The blog has been on the back-burner for a while, although as much of the content written last year is just as relevant to you, I have been pointing you in the direction of some of the posts and materials I think you will find useful, and I suggest you continue to trawl through the archives. Feel free to revive comment threads that have been lying dormant.
As we now move into the final three months of the course, with coursework and exam preparation to be completed, I want to make more use of this resource to help you with your studies, so you will find it useful to keep a close eye on here for updates.
Most of you have sent me work in progress, both on the current assignment (on Educating Rita) and in many cases on updating previous coursework assignments. Keep doing so. Remember it’s your coursework, not mine, and it is your responsibility to ensure you put as much time and effort into it as you can. If you fail to do that, you run the risk of finding yourself asked to attend sessions out of school hours to do work under supervised conditions. It would be daft, given all the time and help at your disposal to end up with pieces of coursework done in an hour or two after school.
If you have submitted work and haven’t got any feedback yet, then I apologise, but I work through them in the order in which they are sent, as and when I can find time to devote to this. Usually this means doing several at once in a block of time, and at the moment that means that some of you will have had to wait over the half-term break, as, although I looked at a few earlier in the holidays, I’ve really only had chance to settle down to it tonight. I can assure you that all work is carefully looked at, and I will make any comments that I can make for improvement within the exam board regulations (I can’t correct errors, or tell you what to write – it’s got to be your own work).
If you know that you have any work that didn’t get completed to a satisfactory standard (or at all!) earlier in the course, then don’t stick your head in the sand. Get it sorted well ahead of the deadline – it must all be completed before we break up for Easter to allow time to complete the assessment and paperwork before we start the department standardising process just after Easter when we teachers share work out between us, then have a standardising meeting to ensure we are all marking to the same standard. Once we’ve finalised our marks, they are submitted to the board, and a moderator will ask for a smaple of work to ensure we are keeping to exam board procedures and marking accurately. If there are problems with any work in the sample it can mean that all marks in the school get moved, so it is vital that all advice and instructions are adhered to. In particular can I remind you of what I have told you about plagiarism and malpractice, and the importance of including a detailed bibliography on any work where you have used books or online sources.
If you are in any doubt as to what is required let me know. I know this is a very pressured term time-wise, but you have the advantage at this stage of the course of having an even better idea of what gets good marks and what doesn’t.
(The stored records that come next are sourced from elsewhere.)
Y₄GaGe₂ (I4̄2d) by DFT-r2SCAN => density 5.43 g/cm³, energy above competing phases 70 meV/atom, cohesive energy 4.71 eV/atom, states at Fermi level 0.77 per eV per atom
LaRh₂Ga (Cmcm) by DFT-PBE => density 8.95 g/cm³, energy above competing phases 133 meV/atom, cohesive energy 5.22 eV/atom, states at Fermi level 0.66 per eV per atom
Sc₂ON (I4₁/amd) by DFT-PBEsol => density 4.56 g/cm³, states at Fermi level 0.26 per eV per atom
VFeIrBe (F-43m) by DFT-r2SCAN => density 11.26 g/cm³, cohesive energy 5.47 eV/atom, states at Fermi level 0.064 per eV per atom
La₂O₃ (lanthanum sesquioxide) (Cmc2₁) by DFT-r2SCAN => density 6.51 g/cm³, energy above competing phases 26 meV/atom, cohesive energy 6.93 eV/atom; vs measured: La2O3 (P-3m1): density = 6.51 g/cm³ (approximate), cohesive energy = 7.04 eV per atom
Li₂SnS₂ (P3̄m1) by DFT-r2SCAN => density 3.33 g/cm³, energy above competing phases 84 meV/atom, cohesive energy 3.48 eV/atom
Li5BCH2 (P-6m2) by DFT-r2SCAN => density 1.10 g/cm³, energy above competing phases 31 meV/atom, cohesive energy 3.26 eV/atom, states at Fermi level 0.12 per eV per atom
KLiHgS₂ (P3m1) by r2SCAN+rVV10 => density 4.48 g/cm³, energy above competing phases 12 meV/atom, cohesive energy 2.90 eV/atom
Li3Tl5Sb (P63/mcm) by DFT-r2SCAN => density 8.46 g/cm³, energy above competing phases 181 meV/atom, cohesive energy 2.12 eV/atom, states at Fermi level 0.29 per eV per atom
Cs₂AgGeBr₄Cl₂ (I4/mmm) by r2SCAN+rVV10 => density 4.64 g/cm³, energy above competing phases 8 meV/atom, cohesive energy 3.05 eV/atom, states at Fermi level 0.13 per eV per atom
ZnSnS₂ (Pnma) by DFT-r2SCAN => density 4.50 g/cm³, energy above competing phases 46 meV/atom, cohesive energy 3.35 eV/atom
Cs2MoO4 (Fd-3m) by DFT-r2SCAN => density 4.49 g/cm³, cohesive energy 4.82 eV/atom; vs measured: Cs2MoO4 (orthorhombic, Pnma): density = 4.38 g/cm³ (298 K)
TaNbTe₂I₂ (Cm) by r2SCAN+rVV10 => density 7.47 g/cm³, energy above competing phases 26 meV/atom, cohesive energy 4.37 eV/atom
C15 YRh₂ by DFT-r2SCAN => density 9.28 g/cm³, energy above competing phases -84 meV/atom, cohesive energy 5.77 eV/atom, states at Fermi level 0.48 per eV per atom
Na₂ZnSnSe₄ (I4̄) by r2SCAN+rVV10 => density 4.13 g/cm³, cohesive energy 3.17 eV/atom
Li₆B₃Sb (C2/m) by DFT-r2SCAN => density 2.33 g/cm³, energy above competing phases 56 meV/atom, cohesive energy 3.44 eV/atom, states at Fermi level 0.10 per eV per atom
Al₂ReN₄ (Fd3̄m) by DFT-r2SCAN => density 7.01 g/cm³, cohesive energy 5.56 eV/atom, states at Fermi level 0.166 per eV per atom
LiPdH (P2₁3) by DFT-r2SCAN => density 6.33 g/cm³, cohesive energy 3.07 eV/atom
LiMg₂In₂ (Cmcm) by DFT-PBEsol => density 4.44 g/cm³, states at Fermi level 0.36 per eV per atom
α-dimagnesium diphosphate by DFT-r2SCAN => density 3.09 g/cm³, energy above competing phases -24 meV/atom, cohesive energy 5.51 eV/atom; vs measured: density = 3.058 g/cm³ (monoclinic)
Cs2AgSbI6 (Fm-3m) by r2SCAN+rVV10 => density 4.95 g/cm³, energy above competing phases 14 meV/atom, cohesive energy 2.57 eV/atom
Ca₃Mg₄Si₄ (Immm) by DFT-r2SCAN => density 2.27 g/cm³, energy above competing phases 16 meV/atom, cohesive energy 3.31 eV/atom, states at Fermi level 0.11 per eV per atom
KNa(IO3)2 (P21) by DFT-r2SCAN => density 4.10 g/cm³, energy above competing phases 19 meV/atom, cohesive energy 3.10 eV/atom
CaGa (Cmcm) by DFT-r2SCAN => density 3.54 g/cm³, energy above competing phases -4 meV/atom, cohesive energy 3.00 eV/atom, states at Fermi level 0.44 per eV per atom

DFT results

When the (10-10) surface of PdTe2 (P-3m1) is calculated with r2SCAN+rVV10, the surface energy is 0.6 J/m^2.

We ran r2SCAN+rVV10 on the (0001) facet of MgAl10O16 (R3m, #160) and found that its surface energy is 1.5 J/m^2.

We ran DFT (PBEsol) on the (101) facet of La3Si (P42/n, #86) and found that its surface energy is 0.9 J/m^2.

When the (010) facet of ZnNiSi2O6 (C2/c, #15) is calculated with r2SCAN meta-GGA, the surface energy is 0.9 J/m^2.

We ran r2SCAN meta-GGA on the (001) surface of Nb2C (Pnma) and found that its surface energy is 3.2 J/m^2.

Remember that you can get very high marks without needing to write huge amounts so long as you clearly focus on the skills and techniques we discussed during the sessions before and after the mock exams.
Given that there is still a small handful of you that I haven’t heard from, and that there have been problems with people sending work to the wrong address, can I just reinforce that any work or queries should be sent to firstname.lastname@example.org , or you can add a comment on the blog.
This half-term we will complete the final coursework, the pre-1914 prose assignment on Joseph Conrad’s Heart of Darkness. I hope you enjoy it as much as I will enjoy teaching it! Indeed, I hope my teaching it doesn’t stop you enjoying it: always a terrible risk for an English teacher. The horror! The horror!